#### Directions for this task:
Report each line below that carries the word "smallest".

┌──

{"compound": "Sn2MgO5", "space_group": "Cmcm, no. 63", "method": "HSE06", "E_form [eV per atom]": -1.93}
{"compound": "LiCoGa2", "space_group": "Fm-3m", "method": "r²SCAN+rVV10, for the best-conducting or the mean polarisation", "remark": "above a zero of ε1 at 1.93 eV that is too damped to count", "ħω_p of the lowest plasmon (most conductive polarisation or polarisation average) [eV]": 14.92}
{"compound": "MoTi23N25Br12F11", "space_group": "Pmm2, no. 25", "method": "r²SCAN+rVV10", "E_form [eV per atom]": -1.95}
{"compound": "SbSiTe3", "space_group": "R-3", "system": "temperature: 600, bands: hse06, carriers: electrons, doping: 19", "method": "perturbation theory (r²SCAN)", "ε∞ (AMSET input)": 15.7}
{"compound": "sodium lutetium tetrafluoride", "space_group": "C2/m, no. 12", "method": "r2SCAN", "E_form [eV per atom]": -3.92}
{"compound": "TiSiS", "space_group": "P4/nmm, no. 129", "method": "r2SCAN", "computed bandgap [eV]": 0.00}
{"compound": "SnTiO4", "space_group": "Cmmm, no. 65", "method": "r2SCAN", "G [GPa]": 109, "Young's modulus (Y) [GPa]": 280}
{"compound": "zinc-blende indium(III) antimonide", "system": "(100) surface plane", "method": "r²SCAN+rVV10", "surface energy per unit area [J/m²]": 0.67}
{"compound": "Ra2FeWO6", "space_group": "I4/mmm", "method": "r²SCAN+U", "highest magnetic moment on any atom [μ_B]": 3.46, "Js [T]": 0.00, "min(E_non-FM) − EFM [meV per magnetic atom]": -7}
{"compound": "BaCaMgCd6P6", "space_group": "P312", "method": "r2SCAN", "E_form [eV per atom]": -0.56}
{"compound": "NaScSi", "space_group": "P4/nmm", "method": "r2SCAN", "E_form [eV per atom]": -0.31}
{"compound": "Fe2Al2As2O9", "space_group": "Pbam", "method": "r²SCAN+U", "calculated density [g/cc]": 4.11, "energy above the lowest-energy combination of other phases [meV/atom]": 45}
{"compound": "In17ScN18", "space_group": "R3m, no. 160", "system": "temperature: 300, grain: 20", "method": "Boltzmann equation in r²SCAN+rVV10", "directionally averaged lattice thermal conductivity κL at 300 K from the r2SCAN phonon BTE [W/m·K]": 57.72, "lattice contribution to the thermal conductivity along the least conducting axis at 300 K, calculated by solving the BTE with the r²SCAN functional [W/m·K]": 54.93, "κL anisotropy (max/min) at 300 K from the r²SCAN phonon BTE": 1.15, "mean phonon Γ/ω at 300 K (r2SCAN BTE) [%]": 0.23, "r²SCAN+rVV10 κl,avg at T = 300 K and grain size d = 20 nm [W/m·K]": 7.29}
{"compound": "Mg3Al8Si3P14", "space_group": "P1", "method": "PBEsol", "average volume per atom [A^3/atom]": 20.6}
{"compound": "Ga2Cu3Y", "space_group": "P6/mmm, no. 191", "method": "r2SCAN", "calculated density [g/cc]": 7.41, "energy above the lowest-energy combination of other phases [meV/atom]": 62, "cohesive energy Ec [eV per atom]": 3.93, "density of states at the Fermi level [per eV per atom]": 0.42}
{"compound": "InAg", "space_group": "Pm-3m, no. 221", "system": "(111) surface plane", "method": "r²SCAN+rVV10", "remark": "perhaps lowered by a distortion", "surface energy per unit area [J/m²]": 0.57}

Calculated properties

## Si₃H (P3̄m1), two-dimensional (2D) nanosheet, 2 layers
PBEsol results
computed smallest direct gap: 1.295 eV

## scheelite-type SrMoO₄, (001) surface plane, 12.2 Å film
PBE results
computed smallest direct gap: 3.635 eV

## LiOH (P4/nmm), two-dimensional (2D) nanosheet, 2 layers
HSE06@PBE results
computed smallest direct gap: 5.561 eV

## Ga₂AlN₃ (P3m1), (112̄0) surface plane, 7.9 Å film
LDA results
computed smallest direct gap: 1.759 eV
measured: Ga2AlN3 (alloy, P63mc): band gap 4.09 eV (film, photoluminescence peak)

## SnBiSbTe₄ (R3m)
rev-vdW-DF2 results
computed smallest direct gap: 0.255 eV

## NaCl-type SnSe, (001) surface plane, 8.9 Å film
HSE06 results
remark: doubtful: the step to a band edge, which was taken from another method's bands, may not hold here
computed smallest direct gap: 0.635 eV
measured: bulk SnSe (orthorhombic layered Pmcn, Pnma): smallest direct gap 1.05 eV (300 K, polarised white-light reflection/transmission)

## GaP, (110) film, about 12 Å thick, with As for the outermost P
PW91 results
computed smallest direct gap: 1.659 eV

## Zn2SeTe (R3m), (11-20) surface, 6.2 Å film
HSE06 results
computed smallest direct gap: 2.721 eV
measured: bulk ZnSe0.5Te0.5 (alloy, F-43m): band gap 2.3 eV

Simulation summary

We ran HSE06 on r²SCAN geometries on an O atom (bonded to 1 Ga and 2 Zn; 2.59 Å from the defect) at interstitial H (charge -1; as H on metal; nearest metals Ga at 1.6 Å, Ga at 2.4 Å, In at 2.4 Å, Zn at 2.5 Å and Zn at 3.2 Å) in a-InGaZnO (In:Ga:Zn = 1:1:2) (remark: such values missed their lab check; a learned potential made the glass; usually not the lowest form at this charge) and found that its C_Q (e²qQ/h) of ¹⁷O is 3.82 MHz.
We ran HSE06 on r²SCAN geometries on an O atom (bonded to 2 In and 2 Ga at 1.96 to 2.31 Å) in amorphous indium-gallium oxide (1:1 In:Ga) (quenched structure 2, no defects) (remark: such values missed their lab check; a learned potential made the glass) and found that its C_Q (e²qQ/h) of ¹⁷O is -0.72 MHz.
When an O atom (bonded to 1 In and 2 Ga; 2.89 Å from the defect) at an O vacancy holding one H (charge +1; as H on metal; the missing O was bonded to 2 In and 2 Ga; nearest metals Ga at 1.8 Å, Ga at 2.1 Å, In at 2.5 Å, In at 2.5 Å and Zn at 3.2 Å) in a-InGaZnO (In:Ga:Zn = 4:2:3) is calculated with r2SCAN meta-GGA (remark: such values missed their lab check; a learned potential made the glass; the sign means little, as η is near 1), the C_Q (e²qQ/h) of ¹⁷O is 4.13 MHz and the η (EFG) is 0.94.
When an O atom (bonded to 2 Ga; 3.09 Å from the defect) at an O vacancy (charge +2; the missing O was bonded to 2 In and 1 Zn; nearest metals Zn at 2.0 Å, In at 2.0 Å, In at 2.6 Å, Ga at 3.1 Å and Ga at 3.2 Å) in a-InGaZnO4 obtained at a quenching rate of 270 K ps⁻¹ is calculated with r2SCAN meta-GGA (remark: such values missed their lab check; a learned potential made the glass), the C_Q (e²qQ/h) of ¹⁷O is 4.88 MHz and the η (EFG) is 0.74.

└──

#### Completed task:
computed smallest direct gap: 1.295 eV
computed smallest direct gap: 3.635 eV
computed smallest direct gap: 5.561 eV
computed smallest direct gap: 1.759 eV
computed smallest direct gap: 0.255 eV
computed smallest direct gap: 0.635 eV
measured: bulk SnSe (orthorhombic layered Pmcn, Pnma): smallest direct gap 1.05 eV (300 K, polarised white-light reflection/transmission)
computed smallest direct gap: 1.659 eV
computed smallest direct gap: 2.721 eV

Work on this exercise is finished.